Since the disk transfer rate is \(40\) MB/s, the number of seconds to transfer a single block is, \(t_T = 10 ^{-4}\) seconds.
Case 1: \(b_b = 1\)
Total number of block transfers: \(b_r (2 \lceil \log_{\lfloor M/b_b \rfloor - 1}(b_r / M) \rceil + 1) = 3 * 10^7\)
Total number of seeks: \(2 \lceil b_r / M \rceil + \lceil b_r / b_b \rceil (2 \lceil \log_{\lfloor M/b_b \rfloor - 1}(b_r / M) \rceil - 1) = 1.0002 * 10^7\)

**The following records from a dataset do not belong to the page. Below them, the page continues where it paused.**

Simulation summary

Sr3CaSe8 (P2, No. 3) was studied in HSE06, where its unit-cell parameter a equals 8.768 Å, its lattice parameter b equals 4.705 Å, its cell parameter along the c axis equals 9.261 Å, its crystallographic density Dx equals 4.524 g cm⁻³, its nearest-neighbor distance averaged over all atoms equals 2.644 Å and its conventional-cell β equals 116.1 degrees. CaRu2P2 (I4/mmm, No. 139) was studied in GGA-PBEsol, where its unit-cell parameter a equals 4.030 Å, its cell parameter along the c axis equals 9.661 Å, its crystallographic density Dx equals 6.436 g cm⁻³, its nearest-neighbor distance averaged over all atoms equals 2.479 Å and its mean Ca–neighbor distance (16 nearest neighbors) equals 3.133 Å. As measured, it has a = 4.046, c = 9.771 Å (ThCr2Si2 type).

Calculated properties

## TaTiRu2 (space group Pmma), (100) surface, 4.4 Å film
DFT (PBEsol) results
surface energy: 2.4 J/m²

## ordered Cd0.5Zn0.5Se0.5Te0.5 (space group Cm), neutral antisite Cd on the Te sublattice (Cd(Te)) (site 2 of 3), 24-atom cell, chemical potentials of the pure elements
DFT (r2SCAN) results
formation energy: 3.0 eV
{"formula": "3C-SiC", "case": "chromium replacing carbon (Cr_C), defect charge +1, 2S = 3, off-center Cr (vacancy-interstitial-like geometry), n_def = 1×10²⁰ cm⁻³, phonon-carrier scattering not included", "xc": "r2SCAN + T-matrix and Boltzmann transport", "remark": "this method missed its lab check on dopants that give free carriers; the defect's scattering is probably a little low; leaves out scattering by the defect's spin or reorientation", "average phonon-defect scattering rate at 2 THz [ns⁻¹]": 0.72, "average phonon-defect scattering rate at 3 THz [ns⁻¹]": 7.1, "average phonon-defect scattering rate at 4 THz [ns⁻¹]": 180, "average phonon-defect scattering rate at 6 THz [ns⁻¹]": 140, "average phonon-defect scattering rate at 8 THz [ns⁻¹]": 230, "average phonon-defect scattering rate at 12 THz [ns⁻¹]": 150}
{"formula": "β-Ga2O3", "sg": "C2/m, #12", "case": "cobalt replacing gallium (Co_Ga), Ga(oct) site, charge state 0, [defect] = 1 × 10²⁰ cm⁻³", "xc": "HSE06 (partly with r2SCAN force constants) + T-matrix and Boltzmann transport", "remark": "the same calculation in r2SCAN missed its lab check; the longest shear waves are probably too slow", "average phonon-defect scattering rate at 1 THz [ns⁻¹]": 0.071}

Crystal	Symmetry	Functional	Formation energy from the elements [eV/atom]
Cu$_2$ReO$_5$	C2/m	HSE06	-1.1
CuNi$_3$Te$_8$	P$\bar{3}$m1	LDA	-0.2
NiCoTe$_4$	P2/m	r2SCAN	-0.1
Y$_4$MgGaSi$_2$	I4/mcm	r2SCAN	-0.7
hcp Mg	P63/mmc	r2SCAN+rVV10	0.0
Ca$_2$BeZn$_3$P$_4$	P2$_1$/m	r2SCAN	-0.8
Sc$_2$W$_2$C$_3$N	R$\bar{3}$m	r2SCAN	-0.7
KSr$_2$ZrCu$_3$Zn	P3m1	r2SCAN+rVV10	-0.1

At the DFT-HSE06 level, monoclinic V3Se2S2 (space group C2/m) shows a calculated E_gap of 0.63 eV.
At the DFT-HSE06 level, trigonal MgYRbBr6 (space group P-31c) shows a calculated E_gap of 5.57 eV.
At the DFT-r2SCAN level, hexagonal In3RhNi2Mg3 (space group P-62m) shows a calculated E_gap of 0.00 eV.
At the DFT-HSE06 level, tetragonal C29H32N4O4 (space group I-4) shows a calculated E_gap of 4.15 eV.
According to DFT-HSE06, rhombohedral InZnP (space group R-3m) has a calculated E_gap of 0.00 eV.
According to DFT-HSE06, Ca3AsN (space group Pnma) has a calculated E_gap of 1.70 eV.
According to r2SCAN+rVV10, Sr2SiSe4 (space group Ama2) has a calculated E_gap of 2.91 eV.
At the DFT-HSE06 level, monoclinic TiRb3Br7 (space group Cm) shows a calculated E_gap of 2.60 eV.
According to DFT-HSE06, orthorhombic PuAgRbTe3 (space group Cmcm) (remark: HSE06 closes the semilocal gap, though in our runs on magnetic salts it nearly always widened so narrow a gap, so its electrons may have settled in another state) has a calculated E_gap of 0.00 eV.
At the DFT-HSE06 level, monoclinic ZnSr2SbP (space group P21/m) shows a calculated E_gap of 0.99 eV.
According to DFT-HSE06, tetragonal SnYSe (space group I4/mmm) has a calculated E_gap of 0.00 eV.
According to DFT-HSE06, tetragonal CuNi2Co (space group P4/mmm) has a calculated E_gap of 0.00 eV.
According to DFT-HSE06, hexagonal indium mononitride has a calculated E_gap of 0.67 eV. In the lab, it shows a band gap of 0.7 eV (300 K, direct).
According to DFT-r2SCAN, orthorhombic Ta2InF11 (space group Ibam) has a calculated E_gap of 3.29 eV.
At the DFT-HSE06 level, rhombohedral In2CuRbBr8 (space group R-3) shows a calculated E_gap of 2.56 eV.
According to DFT-HSE06, tetragonal Pa2CrCdO8 (space group I-4) has a calculated E_gap of 3.39 eV.
According to DFT-r2SCAN, orthorhombic ZnCuV (space group Cmme) has a calculated E_gap of 0.00 eV.
According to DFT-r2SCAN, orthorhombic GaAg2S3 (space group Imm2) has a calculated E_gap of 0.00 eV.
According to r2SCAN+rVV10, triclinic C4H6ON2S2 (space group P-1) has a calculated E_gap of 2.99 eV.
According to DFT-HSE06, orthorhombic PbTl4I6 (space group Pbam) has a calculated E_gap of 2.81 eV. Experimentally, it has a band gap of 2.35 eV (295 K, optical absorption edge).
According to DFT-HSE06, monoclinic PaKRb2O4 (space group P2/m) has a calculated E_gap of 4.30 eV.
According to DFT-HSE06, RbCuPaSe3 (space group Cmcm) has a calculated E_gap of 2.11 eV.
According to DFT-r2SCAN, hexagonal BiGa3 (space group P63/mmc) has a calculated E_gap of 0.00 eV.
According to DFT-HSE06, monoclinic GeSeS (space group P21/c) has a calculated E_gap of 2.61 eV.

Cost of sorting the relation in seconds: \(3 * 10^7 * t_T + 1.0002 * 10^7 * t_S = 53.01 * 10^3\) seconds \(\approx 14.7\) hours
Case 2: \(b_b = 100\)
Total number of block transfers: \(b_r (2 \lceil \log_{\lfloor M/b_b \rfloor - 1}(b_r / M) \rceil + 1) = 5 * 10^7\)

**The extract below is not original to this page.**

Computed values

CoMnO2 in Pmn21, transition: Néel | r2SCAN+U fit to orders | θ_CW (fit to energies of magnetic configurations): -638 K
FeF₂ in C2/m, transition: Curie | r2SCAN+U fit to orders | θ_CW (fit to energies of magnetic configurations): -53 K | width of the magnon spectrum from mapping the energies of magnetic orders onto a spin model: 11 meV | spin-wave stiffness constant from a fit to the energies of magnetic configurations: 83 meV Å²; vs lab value: FeF2 (P42/mnm): highest magnon energy = 9.79 meV (by inelastic neutron scattering); FeF2 (rutile, P42/mnm): Curie-Weiss temperature = -117 K (Curie-Weiss fit above about 100 K)
BaMnBeAs₂ in P4/nmm, transition: Néel | r2SCAN+rVV10 fit to orders | θ_CW (fit to energies of magnetic configurations): -2495 K
LiCrMoCl7 in Pc, transition: Curie | r2SCAN fit to orders | θ_CW (fit to energies of magnetic configurations): -163 K | width of the magnon spectrum from mapping the energies of magnetic orders onto a spin model: 248 meV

Total number of seeks: \(2 \lceil b_r / M \rceil + \lceil b_r / b_b \rceil (2 \lceil \log_{\lfloor M/b_b \rfloor - 1}(b_r / M) \rceil - 1) = 3.02 * 10^5\)
Cost of sorting the relation in seconds: \(5 * 10^7 * t_T + 3.02 * 10^5 * t_S = 6510\) seconds \(\approx 1.8\) hours
- In each case, how many merge passes are required?
Case 1: \(b_b = 1\)
- Number of merge passes: \(\lceil \log_{\lfloor M/b_b \rfloor - 1}(b_r / M) \rceil = 1\)
Case 2: \(b_b = 100\)
- Number of merge passes: \(\lceil \log_{\lfloor M/b_b \rfloor - 1}(b_r / M) \rceil = 2\)
You could do it in Python as follows:
- Suppose a flash storage device is used instead of a disk, and it has a latency of \(20\) microsecond and a transfer rate of \(400\) megabytes per second. Recompute the cost of sorting the relation, in seconds, with \(b_b = 1\) and with \(b_b = 100\), in this setting.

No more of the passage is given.